Companies whose stock prices were quoted on the exchanges wanted data to understand why their stock price moved, as did trading firms. Head traders, meanwhile, wanted to get data to analyze the performance of traders working underneath them, while compliance officers wanted the same data to make sure they were following beefed-up SEC regulations.
The company used an Informix database from IBM to process stock trades and quotes as well as store it for data warehousing purposes. But reports took several hours to generate. And without a Web front-end, they would have to be created by a Pink OTC employee for every ad hoc inquiry, said Rahul Bose, director of application development for Pink OTC.
Last year, Pink OTC began testing a data warehouse using a columnar database from Vertica Systems Inc. and high-speed data-integration software from SyncSort Inc. "Reports that used to take two hours to run now can show up 10-15 seconds later," said Bose.

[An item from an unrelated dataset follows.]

Simulation summary

Task: estimate the r²SCAN+rVV10 result for the etch step (*O)3Si(OCH3) + HF(g) + H2O(g) → (*O)3SiF + CH3OH(g) + H2O(g) (HF replacing OCH3, with H2O as the proton's relay) on α-cristobalite SiO<sub>2</sub>(101) slab terminated by 4.9 single Si–OH groups per nm² of surface (1.63 nm² cell) (remark: not checked against measurements).
Answer: coadsorption energy E<sub>coads</sub> of both reactant molecules (negative = bound) -1.42 eV, reaction energy from separated reactants to separated products -0.18 eV, E(separated products) − E(separated reactants) at the best site found -0.28 eV, relative energy of the adsorbed product state (separated reactants = 0) -1.28 eV and ΔE<sub>des</sub> for removal of both gas-phase products 1.10 eV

The reports can be generated on stock quotes and trades executed as recent as 5 seconds ago. That virtual real-time performance is enabled by SyncSort's DMExpress software, which the vendor says can load 5.4 TB of data into the Vertica data warehouse in an hour, and the three server cluster now running Vertica in production.
Not that Pink OTC needs that kind of performance, yet. Its billion record database takes up about half a terabyte. But the firm is adding several million records a day, a rate of data volume that should grow, said Bose, as the markets recover and as Pink OTC continues to attract more large foreign firms to OTCQX.

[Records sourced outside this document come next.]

r2SCAN+rVV10 predicts that TlPbGeCl5 in C2/c has a nearest-neighbour Ge–Cl distance of 2.36 angstrom, a nearest-neighbour Pb–Cl distance of 2.81 angstrom and a nearest-neighbour Tl–Cl distance of 3.03 angstrom.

Simulation summary

1. tetragonal CuPt4Y2P3 in #115: r2SCAN orbital-resolved DOS at E_F for Y 4d (eV⁻¹ per Y atom) 0.60, orbital-resolved DOS at E_F for Pt 5d (eV⁻¹ per Pt atom) 0.33, orbital-resolved DOS at E_F for Cu 3d (eV⁻¹ per Cu atom) 0.15, orbital-resolved DOS at E_F for P 3p (eV⁻¹ per P atom) 0.31
2. orthorhombic Mo5W6Nb in #71: r2SCAN orbital-resolved DOS at E_F for Nb 4d (eV⁻¹ per Nb atom) 0.32, orbital-resolved DOS at E_F for W 5d (eV⁻¹ per W atom) 0.30, orbital-resolved DOS at E_F for Mo 4d (eV⁻¹ per Mo atom) 0.41
3. V2W2Al in C2/m: r2SCAN orbital-resolved DOS at E_F for V 3d (eV⁻¹ per V atom) 0.91, orbital-resolved DOS at E_F for W 5d (eV⁻¹ per W atom) 0.30, orbital-resolved DOS at E_F for Al 3p (eV⁻¹ per Al atom) 0.13
4. monoclinic Zn3CaSi2 in #12: r2SCAN orbital-resolved DOS at E_F for Ca 3d (eV⁻¹ per Ca atom) 0.23, orbital-resolved DOS at E_F for Zn 3d (eV⁻¹ per Zn atom) 0.008, orbital-resolved DOS at E_F for Si 3p (eV⁻¹ per Si atom) 0.18
5. tetragonal GaIn4Mg4 in #139: r2SCAN orbital-resolved DOS at E_F for In 5s (eV⁻¹ per In atom) 0.12, orbital-resolved DOS at E_F for In 5p (eV⁻¹ per In atom) 0.37, orbital-resolved DOS at E_F for Ga 4s (eV⁻¹ per Ga atom) 0.081, orbital-resolved DOS at E_F for Ga 4p (eV⁻¹ per Ga atom) 0.40
6. rhombohedral Y8As3TeSe4 in #166: r2SCAN+rVV10 orbital-resolved DOS at E_F for Y 4d (eV⁻¹ per Y atom) 0.50, orbital-resolved DOS at E_F for As 4s (eV⁻¹ per As atom) 0.003, orbital-resolved DOS at E_F for As 4p (eV⁻¹ per As atom) 0.054, orbital-resolved DOS at E_F for Te 5s (eV⁻¹ per Te atom) 0.001, orbital-resolved DOS at E_F for Te 5p (eV⁻¹ per Te atom) 0.075, orbital-resolved DOS at E_F for Se 4p (eV⁻¹ per Se atom) 0.056
7. tetragonal PtPd2W in #99: r2SCAN orbital-resolved DOS at E_F for W 5d (eV⁻¹ per W atom) 0.95, orbital-resolved DOS at E_F for Pd 4d (eV⁻¹ per Pd atom) 0.58, orbital-resolved DOS at E_F for Pt 5d (eV⁻¹ per Pt atom) 0.63
8. tetragonal InRuY2 in #123: r2SCAN orbital-resolved DOS at E_F for Y 4d (eV⁻¹ per Y atom) 0.36, orbital-resolved DOS at E_F for Ru 4d (eV⁻¹ per Ru atom) 0.32, orbital-resolved DOS at E_F for In 5s (eV⁻¹ per In atom) 0.019, orbital-resolved DOS at E_F for In 5p (eV⁻¹ per In atom) 0.40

OTXQX lets foreign stocks make themselves available to U.S. investors without having to, for example, list as an American Depository Receipt (ADR) on the New York Stock Exchange. This allows them to avoid more direct SEC scrutiny and the extra costs associated with Sarbanes-Oxley.

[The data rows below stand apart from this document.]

Simulation summary

| Compound | Symmetry | Theory | Volume per atom [Å³ per atom] | measured |
|---|---|---|---|---|
| CoRh$_{2}$Y$_{6}$ | #14 | DFT-r2SCAN | 25 | - |
| AlI$_{6}$Sb | #12 | r²SCAN+rVV10 | 42 | volume 43.04 Å³/atom (diffraction) |
| ZrPtAuIn | F-43m | DFT-r2SCAN | 19 | - |
| Au$_{8}$Cu$_{2}$Sn | #12 | DFT-r2SCAN | 17 | - |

Calculated properties

trigonal Ta3TiV2C6 in P3m1, no. 156 | PBEsol | bulk modulus K 320 GPa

Firms listing on OTCQX already have a combined market capitalization of $420 billion, said Bose. They include Benetton, Adidas and Roche, said Bose.
Pink OTC looked at three main alternatives to Vertica-SyncSort: a separate Informix instance tuned for data warehousing, the InfoBright columnar database, and a popular capital markets application called OneTick, said Bose. The firm eliminated OneTick because it didn't support the JDBC API for Java. Pink OTC is a Java shop.
The firm then eliminated Informix because of the cost. According to Bose, Informix licenses combined with a Storage Area Network (SAN) he felt would be needed to "get good performance" with Informix would have brought the cost to more than a million dollars, compared to the several hundred thousand it spent on Vertica and its cluster.
That cluster is made up of Sun servers with dual quad-core CPUs and the Red Hat Linux operating system, using conventional hard drives.
"In the grand scheme of things, these are pretty low-end machines," he said.
It then chose Vertica over InfoBright for several reasons. InfoBright, while easier to use, "doesn't give you as many knobs and dials" to enable performance optimization, he said, though he cautioned this was based on a bakeoff from last year.
While InfoBright was roughly as fast as Vertica out of the box, it lagged by up to a factor of ten after Vertica was optimized, said Bose.
Vertica was also easier to set up in a cluster than InfoBright, Bose said, and can continue to run even when one node crashes, is taken down, and then rejoined.